Monday, March 3, 2014

Does Probation for Profit Criminalize Poverty?

http://www.npr.org/2014/02/07/273041871/does-probation-for-profit-criminalize-poverty


    I found this NPR interview Chris Albin-Lackey who is a researcher for the Human Rights Watch. The interview brings up a new movement in Mississippi, Georgia and Alabama that puts you at risk for jail time and probation if you can not pay your fines for small misdemeanor offenses and sometimes even speeding tickets.
    The interview shows us how this kind of private probation is another way in which poverty can be an inescapable hole. For the people who can not pay their fine in whole at the time of their court date, a probation period is issued to give them time to pay off the fine. However, the private companies that monitor the probation and the fines are able to profit off of these fines. The longer it takes an offender to pay off their fine the more money they end up paying for the fine.
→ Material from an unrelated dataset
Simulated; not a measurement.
{"material": "amorphous SiO₂/largely crystalline HfO₂ with an oxide layer of 50% Sc and 50% Ta, at 10.9×10¹⁴ cations/cm²", "family": "thinner and thicker dipole layers between amorphous silica and largely crystalline hafnia", "design": {"dopant": "Ta", "codopant": "Sc", "share": 50, "cations": 12}, "added_cations_1e14_per_cm2": {"Sc": 5.44, "Ta": 5.44}, "method": "Learned potentials made this structure. NEP89 quenched the two films, and PET-MAD relaxed them, and then, with every mass set to 25 u, melted the middle of the stack at 5000 K, held it at 3200 K for 4.5 ps, cooled it to 1400 K in 9 ps and then to 100 K, and relaxed it. r²SCAN at 500 eV (PAW, Γ point, dipole correction) then relaxed it for up to 12 steps, towards 0.12 eV/Å. Atoms tagged 0 stayed where the potentials put them, and those tagged 2 moved as one body. The undoped stacks' and crystalline oxides' values were calculated beforehand in the DFT code, with the same PAW files. A threshold shift is the vacuum step of a blank, which is the same stack with a layer of HfO₂, less this stack's. The blank's layer has as many cations as this one. What HSE06 adds to the blank is taken from a blank with eight. No cell was tested for whether bonds still join the silica to the hafnia.", "check_against_measurements": "At this dose the method failed its check. With La, Al and Y, mean shifts from the blank were 0.37 V off, where predicting no shift gives 0.29, though the three came out in the measured order. From the stack with no layer, which wasn't the check's zero, they were 0.20 V off. The measured values were interpolated or scaled from other doses, and the other elements and quantities are unchecked at this one. Measured with Sc alone, in other stacks: −0.05 V for a whole film of its oxide, with fixed charge taken out (Adachi et al., ECS Transactions 11(4), 157, 2007). Measured with Ta alone, in other stacks: about +0.1 V from a cap of unknown dose (Sato et al., VLSI Symposium 2008).", "limits": "There is no silicon channel, gate metal or fixed charge, and the layer was put at the interface by hand. The potentials have no explicit long-range electrostatics. PET-MAD's energies favour large dipoles more than r²SCAN's do, so it probably exaggerates differences between layers. The slab's free faces can set its gap. The melt's height is fixed by an assumed volume for each oxide, which the added thickness mostly repeats.", "note": "This is one small glass. Its step scatters from glass to glass by 0.6 to 1.2 V, depending on the layer, so only the mean of many is a prediction. A state's shares are as the DFT code divides it among the atoms, and another division would give other shares.", "zero_of_the_shifts": "The blank only adds HfO₂ to HfO₂, which should shift nothing, yet its vacuum step lies 0.41 ± 0.05 V from that of the stack with no layer, for an unknown cause. So the zero of these shifts is unsure by about that much, and those from the blank were mostly more negative than the measured ones. This layer's mean shift is negative from the blank and positive from the stack with no layer, so the calculation doesn't show which way it moves a threshold.", "threshold_shift_of_all_cells_V": {"mean": -0.111, "standard_error": 0.075, "cells": 128, "mean_from_the_stack_with_no_layer": 0.299}, "r2SCAN": {"vacuum_step_hafnia_less_silica_eV": -2.189, "slab_gap_eV": 3.377, "highest_filled_state_shares": {"O": 0.94, "Si": 0.02, "Hf": 0.0, "Ta": 0.0, "Sc": 0.04}, "lowest_empty_state_shares": {"O": 0.32, "Si": 0.0, "Hf": 0.03, "Ta": 0.47, "Sc": 0.18}, "threshold_shift_V": 0.36, "largest_force_left_eV_per_angstrom": 0.087, "dopants": {"Sc": {"effective_coordination_number": 4.88, "oxygen_bond_angstrom": 2.074, "share_of_its_oxygens_on_Si": 0.36, "share_of_its_oxygens_on_Hf": 0.39}, "Ta": {"effective_coordination_number": 5.02, "oxygen_bond_angstrom": 1.934, "share_of_its_oxygens_on_Si": 0.25, "share_of_its_oxygens_on_Hf": 0.46}}, "Si_O_Si_bridges": 40, "oxygens_on_one_Si": 16, "O_O_bonds": 0}, "structure_from_the_learned_potentials": {"cell_angstrom": [10.5, 10.5, 31.0], "elements": "O Si O O O O Si O O O Si O O O Si O O Si O Si O Si O O O Si O Si Si O Si Si O O O O Si O O O O O Si O O O O O Si Si Si Si O O O O O O O O Si O O Si Si Si O O Si O Si O O Hf O Hf Hf Hf Hf O Hf O Hf Hf O O Hf O Hf O Hf O Hf O O Hf O O O Hf O Hf O O O O O O O O O O Hf O O O O O O O O O O O Hf Hf Hf O Hf O O Hf O O O O Hf O Hf O Hf O O O O O Ta O O O O Sc O O O Ta Sc O Sc O O O O O O O Sc Sc O O O O O Ta O Ta Ta Ta Sc O", "tags": "010100001001101001000101011101000010001111011110110101011011111010010011112211221221121212112222111112212221122121222111122212211112121112222121111111111111111111111111111111111111", "positions_angstrom": [[2.121, 7.28, 5.489], [5.735, 8.617, 10.126], [10.264, 1.556, 8.224], [2.76, 2.208, 12.266], [2.691, 8.242, 7.979], [8.355, 8.876, 7.044], [4.831, 10.38, 6.373], [0.05, 10.174, 6.264], [5.452, 1.718, 11.9], [6.27, 8.581, 8.612], [0.687, 0.964, 7.001], [8.509, 3.151, 16.989], [1.196, 2.794, 10.381], [10.127, 7.461, 5.86], [2.866, 7.595, 11.172], [0.096, 8.623, 8.276], [5.405, 4.219, 6.639], [5.563, 4.612, 10.199], [1.073, 3.748, 7.829], [0.381, 2.865, 8.984], [3.674, 9.359, 5.795], [8.173, 3.061, 10.273], [3.021, 3.514, 5.966], [8.246, 6.604, 12.538], [0.8, 4.905, 5.506], [4.03, 2.156, 11.246], [6.191, 1.535, 19.812], [0.994, 9.659, 16.613], [0.868, 6.426, 6.073], [4.333, 3.611, 10.575], [1.425, 3.586, 6.254], [3.498, 0.993, 8.596], [4.831, 1.484, 5.899], [4.603, 10.494, 7.966], [6.115, 10.009, 10.854], [6.742, 6.724, 6.882], [9.913, 8.779, 6.814], [4.023, 2.496, 8.198], [3.528, 1.002, 10.186], [0.993, 3.92, 13.055], [7.838, 0.841, 12.648], [8.518, 3.255, 11.863], [6.857, 8.356, 7.126], [1.765, 4.94, 15.48], [3.424, 6.842, 14.537], [9.452, 3.533, 9.428], [6.93, 3.902, 9.745], [1.055, 6.288, 7.692], [4.801, 7.656, 14.565], [4.392, 2.864, 15.43], [1.317, 7.613, 8.582], [8.951, 2.029, 12.867], [0.813, 2.128, 5.851], [8.53, 8.413, 14.782], [2.126, 0.716, 7.743], [10.259, 8.656, 17.099], [8.948, 2.599, 14.385], [6.137, 9.443, 6.13], [7.632, 1.517, 10.18], [1.616, 7.366, 10.122], [6.677, 6.648, 12.146], [0.496, 7.037, 13.735], [6.505, 5.168, 16.217], [5.452, 5.758, 7.253], [6.758, 0.859, 11.399], [3.242, 7.932, 6.461], [4.287, 6.706, 6.646], [4.2, 8.177, 10.371], [4.372, 2.923, 6.655], [5.309, 5.519, 8.859], [1.204, 2.634, 12.03], [6.033, 2.693, 15.264], [6.347, 9.559, 19.874], [2.126, 4.343, 17.304], [2.694, 3.259, 23.49], [4.445, 4.673, 23.975], [1.056, 0.44, 20.046], [9.696, 8.391, 21.402], [4.444, 9.92, 23.989], [6.199, 5.785, 23.695], [6.208, 8.252, 21.406], [9.693, 3.255, 23.494], [0.944, 4.67, 23.975], [4.444, 5.67, 20.116], [0.97, 1.838, 21.59], [2.694, 0.533, 23.693], [7.922, 5.595, 20.253], [4.443, 8.546, 25.461], [0.945, 5.729, 20.218], [7.94, 3.298, 25.448], [2.687, 8.29, 21.457], [3.856, 3.521, 16.824], [9.695, 2.004, 25.077], [2.694, 8.507, 23.505], [4.441, 3.301, 25.446], [0.945, 9.918, 23.989], [4.216, 9.208, 14.432], [8.566, 4.954, 14.424], [1.006, 9.67, 21.807], [9.8, 3.016, 21.356], [4.496, 7.093, 21.57], [7.946, 4.671, 23.979], [0.944, 6.105, 25.506], [8.136, 5.687, 18.198], [4.445, 0.862, 25.506], [6.191, 3.26, 23.491], [6.192, 8.508, 23.506], [2.749, 1.572, 19.77], [7.921, 4.296, 21.862], [0.945, 0.861, 25.507], [0.947, 3.299, 25.446], [9.634, 9.916, 20.063], [2.695, 7.252, 25.085], [7.979, 7.13, 21.588], [7.95, 6.104, 25.509], [9.694, 0.528, 23.698], [6.196, 0.533, 23.695], [3.963, 1.267, 15.616], [9.763, 7.106, 19.7], [1.066, 9.906, 15.036], [2.672, 6.927, 19.895], [9.696, 5.783, 23.691], [9.692, 8.504, 23.504], [4.444, 6.106, 25.505], [6.178, 2.947, 21.344], [7.943, 9.918, 23.991], [6.195, 2.009, 25.076], [4.349, 6.337, 18.089], [2.741, 2.966, 21.306], [10.174, 1.963, 19.442], [4.441, 9.619, 21.78], [2.695, 2.009, 25.075], [2.624, 9.474, 19.786], [2.693, 5.785, 23.69], [7.894, 9.666, 21.846], [2.636, 4.378, 19.635], [6.326, 6.654, 17.534], [7.945, 0.859, 25.511], [9.696, 7.251, 25.085], [0.945, 8.546, 25.461], [6.196, 7.254, 25.086], [6.174, 4.411, 19.936], [7.94, 8.545, 25.462], [4.456, 1.875, 21.602], [7.876, 8.002, 17.478], [3.946, 3.721, 14.171], [9.605, 6.902, 17.68], [5.934, 5.312, 11.626], [9.714, 4.546, 20.061], [2.406, 8.726, 12.224], [1.048, 4.38, 21.808], [4.443, 0.413, 20.078], [9.556, 0.66, 16.05], [0.908, 0.349, 17.793], [4.356, 4.385, 21.769], [4.75, 10.134, 16.087], [3.336, 8.169, 18.292], [5.441, 7.866, 16.074], [8.279, 9.67, 16.35], [6.239, 6.891, 19.697], [0.844, 5.865, 18.103], [8.266, 0.562, 18.212], [6.494, 10.477, 15.914], [5.882, 7.201, 13.469], [2.346, 8.736, 16.773], [0.886, 7.157, 21.664], [0.045, 4.107, 14.92], [2.019, 8.46, 14.06], [10.492, 1.616, 12.45], [9.821, 6.106, 15.997], [0.642, 3.07, 16.832], [6.708, 7.597, 10.877], [3.12, 6.169, 11.885], [7.765, 0.323, 20.044], [4.522, 9.839, 17.95], [9.218, 6.86, 14.146], [9.801, 1.741, 17.503], [7.525, 3.767, 15.537], [2.761, 5.149, 13.544], [8.103, 1.812, 21.304]]}, "structure_after_r2SCAN": {"cell_angstrom": [10.5, 10.5, 31.0], "elements": "O Si O O O O Si O O O Si O O O Si O O Si O Si O Si O O O Si O Si Si O Si Si O O O O Si O O O O O Si O O O O O Si Si Si Si O O O O O O O O Si O O Si Si Si O O Si O Si O O Hf O Hf Hf Hf Hf O Hf O Hf Hf O O Hf O Hf O Hf O Hf O O Hf O O O Hf O Hf O O O O O O O O O O Hf O O O O O O O O O O O Hf Hf Hf O Hf O O Hf O O O O Hf O Hf O Hf O O O O O Ta O O O O Sc O O O Ta Sc O Sc O O O O O O O Sc Sc O O O O O Ta O Ta Ta Ta Sc O", "tags": "010100001001101001000101011101000010001111011110110101011011111010010011112211221221121212112222111112212221122121222111122212211112121112222121111111111111111111111111111111111111", "positions_angstrom": [[2.121, 7.28, 5.489], [5.808, 8.538, 10.135], [10.264, 1.556, 8.224], [2.832, 2.087, 12.251], [2.691, 8.242, 7.979], [8.355, 8.876, 7.044], [4.831, 10.38, 6.373], [0.05, 10.174, 6.264], [5.542, 1.676, 11.89], [6.27, 8.581, 8.612], [0.687, 0.964, 7.001], [8.825, 3.01, 16.898], [1.265, 2.764, 10.338], [10.127, 7.461, 5.86], [2.941, 7.528, 11.114], [0.096, 8.623, 8.276], [5.405, 4.219, 6.639], [5.585, 4.599, 10.184], [1.073, 3.748, 7.829], [0.381, 2.865, 8.984], [3.674, 9.359, 5.795], [8.17, 3.0, 10.243], [3.021, 3.514, 5.966], [8.408, 6.412, 12.506], [0.8, 4.905, 5.506], [4.113, 2.101, 11.243], [6.569, 1.372, 19.728], [1.302, 9.518, 16.597], [0.868, 6.426, 6.073], [4.379, 3.581, 10.607], [1.425, 3.586, 6.254], [3.498, 0.993, 8.596], [4.831, 1.484, 5.899], [4.603, 10.494, 7.966], [6.08, 9.953, 10.854], [6.742, 6.724, 6.882], [9.913, 8.779, 6.814], [4.023, 2.496, 8.198], [3.591, 0.967, 10.18], [1.134, 3.803, 13.009], [7.936, 0.67, 12.531], [8.516, 3.124, 11.843], [6.857, 8.356, 7.126], [2.001, 4.804, 15.396], [3.658, 6.736, 14.486], [9.467, 3.523, 9.46], [6.941, 3.868, 9.729], [1.055, 6.288, 7.692], [5.025, 7.565, 14.552], [4.651, 2.8, 15.299], [1.317, 7.613, 8.582], [9.024, 1.872, 12.765], [0.813, 2.128, 5.851], [8.832, 8.264, 14.687], [2.126, 0.716, 7.743], [10.508, 8.592, 17.06], [9.052, 2.372, 14.306], [6.137, 9.443, 6.13], [7.63, 1.458, 10.1], [1.64, 7.362, 10.121], [6.851, 6.592, 12.11], [0.772, 6.941, 13.588], [6.922, 5.15, 16.0], [5.452, 5.758, 7.253], [6.8, 0.778, 11.339], [3.242, 7.932, 6.461], [4.287, 6.706, 6.646], [4.304, 8.008, 10.326], [4.372, 2.923, 6.655], [5.309, 5.519, 8.859], [1.297, 2.533, 11.962], [6.285, 2.654, 15.157], [6.718, 9.388, 19.778], [2.427, 4.241, 17.217], [3.078, 3.059, 23.396], [4.829, 4.473, 23.882], [1.422, 0.281, 19.976], [10.07, 8.214, 21.311], [4.828, 9.72, 23.895], [6.583, 5.585, 23.601], [6.576, 8.072, 21.308], [10.077, 3.055, 23.4], [1.328, 4.47, 23.882], [4.815, 5.502, 20.019], [1.339, 1.666, 21.519], [3.078, 0.333, 23.599], [8.288, 5.436, 20.161], [4.827, 8.346, 25.367], [1.31, 5.573, 20.128], [8.324, 3.097, 25.354], [3.066, 8.119, 21.36], [4.164, 3.472, 16.702], [10.079, 1.804, 24.984], [3.078, 8.307, 23.412], [4.825, 3.101, 25.352], [1.329, 9.718, 23.895], [4.448, 9.116, 14.404], [9.01, 4.762, 14.356], [1.386, 9.491, 21.717], [10.168, 2.851, 21.256], [4.866, 6.912, 21.483], [8.33, 4.471, 23.885], [1.328, 5.905, 25.412], [8.485, 5.555, 18.1], [4.829, 0.662, 25.412], [6.576, 3.06, 23.398], [6.576, 8.308, 23.412], [3.11, 1.413, 19.693], [8.296, 4.119, 21.762], [1.329, 0.66, 25.414], [1.331, 3.099, 25.352], [10.005, 9.748, 19.988], [3.079, 7.052, 24.991], [8.349, 6.952, 21.515], [8.334, 5.904, 25.415], [10.078, 0.328, 23.604], [6.58, 0.333, 23.601], [4.25, 1.203, 15.512], [10.117, 6.953, 19.631], [1.426, 9.827, 15.039], [3.049, 6.768, 19.8], [10.08, 5.583, 23.597], [10.077, 8.304, 23.41], [4.828, 5.906, 25.411], [6.551, 2.777, 21.245], [8.327, 9.718, 23.897], [6.579, 1.808, 24.982], [4.721, 6.16, 18.003], [3.106, 2.799, 21.213], [10.508, 1.803, 19.395], [4.822, 9.439, 21.688], [3.079, 1.809, 24.981], [3.007, 9.316, 19.702], [3.077, 5.585, 23.596], [8.263, 9.487, 21.752], [2.979, 4.219, 19.536], [6.674, 6.504, 17.412], [8.329, 0.659, 25.417], [10.08, 7.051, 24.991], [1.329, 8.346, 25.367], [6.58, 7.054, 24.993], [6.55, 4.237, 19.835], [8.324, 8.345, 25.368], [4.828, 1.704, 21.506], [8.177, 7.878, 17.39], [4.152, 3.623, 14.04], [9.928, 6.796, 17.6], [5.998, 5.324, 11.591], [10.082, 4.394, 19.968], [2.598, 8.701, 12.165], [1.42, 4.208, 21.713], [4.809, 0.256, 19.986], [9.887, 0.548, 15.972], [1.239, 0.224, 17.749], [4.73, 4.206, 21.667], [5.078, 10.09, 15.986], [3.731, 8.028, 18.196], [5.666, 7.786, 16.061], [8.597, 9.532, 16.241], [6.602, 6.723, 19.618], [1.17, 5.749, 18.014], [8.619, 0.407, 18.14], [6.826, 10.406, 15.802], [6.116, 7.15, 13.462], [2.566, 8.491, 16.788], [1.263, 6.982, 21.579], [0.341, 3.868, 14.884], [2.276, 8.373, 13.991], [10.571, 1.515, 12.339], [10.148, 6.081, 15.904], [0.975, 2.919, 16.791], [6.881, 7.604, 10.887], [3.164, 6.097, 11.819], [8.134, 0.155, 19.979], [4.812, 9.794, 17.836], [9.515, 6.707, 14.037], [10.116, 1.593, 17.443], [7.846, 3.61, 15.427], [2.933, 5.066, 13.463], [8.47, 1.633, 21.244]]}, "run_times": ["melt and quench of 2 cells with the learned potential PET-MAD, 64 runs (180 atoms): 2,666 to 7,675 s each on 4 vCPUs (AMD EPYC, Intel Xeon).", "r²SCAN relaxation, 128 runs (180 atoms): 144 to 955 s each on 16 vCPUs (AMD EPYC, Intel Xeon).", "HSE06 single point, 4 runs (180 atoms): 532 to 933 s each on 16 vCPUs (AMD EPYC)."]}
{"name": "DD-RSH-CAM supercell at one k-point, with the atoms relaxed from where r²SCAN+rVV10 left them after a search in PBEsol, and corrected for its size, with r²SCAN+rVV10's changes of energy in a larger supercell of 96 atoms at four k-points", "program": "Our DFT code, after the semilocal runs in VASP 6.6.1, with our own scripts for the search, the relaxations and the size correction", "known_error": "As it's run here, 20 levels of single donors were 0.15 eV from measured ones on average, or 50% of their mean depth, and mostly too deep. The tests of the method as it's run here weren't blind: the calculation, and our rules for which values count, were refined after results on those cases had been seen, though nothing was fitted to them. With an earlier build of VASP, no larger supercell and the atoms held, a blind test missed our pass mark on 17 donors, whose depths were 0.19 eV from measured ones on average (79% of the mean depth)."}, "values": {"host_band_gap_eV": 2.1, "stable_charges": [1, 0], "further_charges_may_be_stable": true, "transition_levels": [{"charges": "+1/0", "rests_on": "a hydrogen-like model with r²SCAN's band mass", "above_valence_band_eV": 2.09, "below_conduction_band_eV": 0.02, "kind": "shallow donor"}]}}}, "agreement": "The functionals r²SCAN+rVV10, HSE06 and DD-RSH-CAM agree that this defect can turn positive (a donor level), and that it is stable at a charge of +1 and 0. A level counts here however deep it is, and needn't dope the crystal. Further charges may be stable in each. The one level that can be compared is (+1/0): r²SCAN+rVV10, HSE06 and DD-RSH-CAM make it shallow by the same hydrogen-like model, and differ by 1% of the gap. These results aren't independent: the hybrids start from r²SCAN+rVV10's structures and spins, or from each other's, and try no other charge, and r²SCAN+rVV10 takes HSE06's band edges.", "formation_energy_from_the_elements_in_mid_gap": {"about": "The guest comes from its element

In other words the poor pay a higher cost for their fine than the wealthier who are guilty of the exact same crime.
    Even scarier is the fact that jail time is too often the outcome for the citizens who can not afford to pay their fine in time. In the interview they state that jailing someone for not being able to pay a fine is unconstitutional. However, the problem with this is is that the offenders are usually not aware of their own rights. Statistics show that education levels are much lower in impoverished communities. We learn our rights in school and most of the impoverished community did not have have the opportunity to learn their own rights.  So when you give someone who is unaware of their rights the choice of either paying their fines or going to jail even though they can not afford to pay their fines they of course are going to choose the fine. Thus throwing them into a long ordeal of overpaying for a small offense only because they are unaware that they are being threatened with false pretense.
    The Probation for Profit sector is using poor citizens who they know can not defend themselves or afford high ticket prices, to make money for their own pockets. This is just one example of how our society is criminalizing poverty.